I didn't assert otherwise. My point is that nothing in the rules entails your interpretation either. And nor does it contradict my interpretation.

That is why I - and others, such as [MENTION=22779]Hussar[/MENTION] - have pointed out that one person's reading of, or application of, rules text that bears multiple interpretations does not settle the interpretation for others who want to read or apply those rules differently.

I can see why a player would want that, but it really invalidates one of the main reasons we roll attacks in the first place: to abdicate control over the outcome.
The outcome is still under the control of the dice: the dice determine the degree of damage dealt (much like when a fireball spell is cast).

As I've noted above, the d20 approach also offers modes of attack that do not use the hit/miss paradigm (such as saving throws and area attacks), or ways of raising the minimum expected outcome of a d20 (such as rerolls and taking 10). There are dozens of readily apparent implementations of these mechanics that provide a legitimate venue for fulfilling some of the same goals.
I'm familiar with those various options. 4e uses more rerolls, for instance, then any pre-Next version of the game.

But damage on a miss occupies a different mechanical space and delivers a different play experience.

However, on a broader level, putting a rule in because a player wants it in is hardly a compelling justification. There are a lot of things that players have obvious reason to want, but shouldn't get.

<snip>

you can get essentially the same experience without any novel mechanics at all. If missing on occasion disrupts that sense for some reason, just pump that attack bonus. If you still miss now and then and it somehow invalidates your character concept, it begins to fall under the above about players asking for too much.

<snip>

Magic is not equivalent to your concept of fiat and indeed is almost antithetical to it as there is an in-game causality being expressed when a character casts a spell.
I am not focusing on issue of ingame causality - that is pureluy fictional events, and the fiction of a game can be changed if it is unsatisfactory in the play experiences it engenders. (Eg it used to be part of the fiction of the game that wizards did not know how to use crossbows, and that thieves did know how to use two-handed swords, but at various points this fiction was changed.)

* * *

* _What you have to do_
In one to three sentences, explain why, according to the discussion of damage on a miss, "The outcome is still under the control of the dice".

* _Data segment_
* * *

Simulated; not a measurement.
{"formula": "V8GaC4", "space_group": "C2/m", "property": "Bader charges", "method": {"name": "r²SCAN, with Bader's analysis of the density", "program": "our DFT code", "known_error": "In our tests on over 100 crystals, our DFT code's and VASP's mean charges of an element differed by 0.01 e in the median, and by about 0.3 e at most, in perchlorates, where our DFT code's match a calculation with all the electrons."}, "notes": ["Sites are numbered by element in the order of the structure's list, and are given only where an element's atoms differ by 0.05 e or more.", "A Bader charge is not an oxidation state: in a salt it's usually smaller, and in an alloy it also counts how the atoms share the space.", "Our own script averages the atoms' charges, and gives any maximum of the density on a bond between two like atoms of a non-metal or metalloid to those atoms.", "Electrons between the atoms, as in an electride, count as an atom's unless the density has a maximum there."], "structure": {"cell": {"a": 13.731, "b": 2.862, "c": 9.438, "beta": 128.69}, "sites": [["V", "4i", 0.0398, 0, 0.7494], ["V", "4i", 0.2953, 0, 0.9233], ["V", "4i", 0.3312, 0, 0.6634], ["V", "4i", 0.381, 0, 0.4177], ["Ga", "2a", 0, 0, 0], ["C", "4i", 0.1453, 0, 0.461], ["C", "4i", 0.3331, 0, 0.1667]], "relaxed_in": "r²SCAN", "starting_structure": "a calculated one from the Alexandria database"}, "values": {"mean_charges_e": {"V": 1.04, "Ga": -0.83, "C": -1.88}, "charges_of_unlike_sites_e": {"V1": 1.05, "V2": 1.1, "V3": 1.06, "V4": 0.98}, "mean_basin_volumes_Å3": {"V": 10.3, "Ga": 19.2, "C": 10.7}}, "ground_state": {"method": "r²SCAN", "program": "our DFT code", "energy_above_hull_meV_per_atom": 41, "magnetic_order": "none"}, "run_times": {"this_property": ["Our DFT code, r²SCAN single point with Bader charges (13 atoms, 648 k-points): 17 s on 16 vCPUs (AMD EPYC)."]}}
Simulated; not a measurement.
{"formula": "CuCrO2", "space_group": "R-3m", "property": "the optical frequencies, with the atoms that move in each", "method": {"name": "lattice dynamics at Γ, starting from the crystal as relaxed in BLYP", "program": "our DFT code", "run_in": "BLYP", "as_run": ["Our DFT code calculated the vibrations at Γ by perturbation theory in BLYP, for the relaxed crystal, in its magnetic order and averaged over that order's domains."], "in_general": "The harmonic frequencies at the zone centre of the primitive cell are calculated in the ground state's own method and magnetic order, for a metal or an insulator. They leave out the longitudinal shift, anharmonicity and the rest of the zone, so they can't show that a crystal is stable. Against 15 or more crystals' measurements, r²SCAN's and HSE06's highest frequency was typically 2 or 3% off, more if soft. Our DFT code gives the force constants, or VASP the forces on displaced atoms, from which our own scripts take them. The scripts impose the crystal's symmetry and the acoustic sum rule, and find the modes."}, "notes": ["Our DFT code calculated the vibrations at Γ by perturbation theory in BLYP, for the relaxed crystal, in its magnetic order and averaged over that order's domains."], "structure": {"cell": {"a": 3.029, "c": 17.377}, "sites": [["Cu", "3a", 0, 0, 0], ["Cr", "3b", 0, 0, 0.5], ["O", "6c", 0, 0, 0.1078]], "relaxed_in": "BLYP", "starting_structure": "a measured one from the Crystallography Open Database"}, "values": {"lowest_optical_vibration_at_Γ_in_cm⁻¹": 141, "highest_vibration_at_Γ_without_the_longitudinal_shift_in_cm⁻¹": 634}, "notes_on_the_results": {"notes": ["Optical vibrations at Γ in cm⁻¹, each with the element that has the largest share of its kinetic energy: 141 (×2, 56% Cu), 348 (53% Cr), 414 (×2, 100% O), 449 (×2, 69% O), 621 (78% O), 634 (100% O). In a polar crystal these are the transverse frequencies.", "Each element's frequency in cm⁻¹, if one of its atoms moved in every primitive cell, all in step, with the other atoms held, as a root mean square over sites and directions: Cu 200, Cr 286 and O 470. That leaves out the forces between an atom and its own copies, the nearest 3.0 Å away, so an atom that moved alone could be far faster. The root mean square of all the frequencies at Γ, with the three acoustic ones as zero, is 376 cm⁻¹."]}, "run_times": {"this_calculation": ["Our DFT code, BLYP DFPT Γ-point phonons with their ground state (16 atoms, 80 k-points, spin-polarised): 3.8 min on 16 vCPUs (AMD EPYC)."]}}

* * *

* _Response_
The outcome is still under the control of the dice because the dice determine the degree of damage dealt. This is much like what happens when a fireball spell is cast.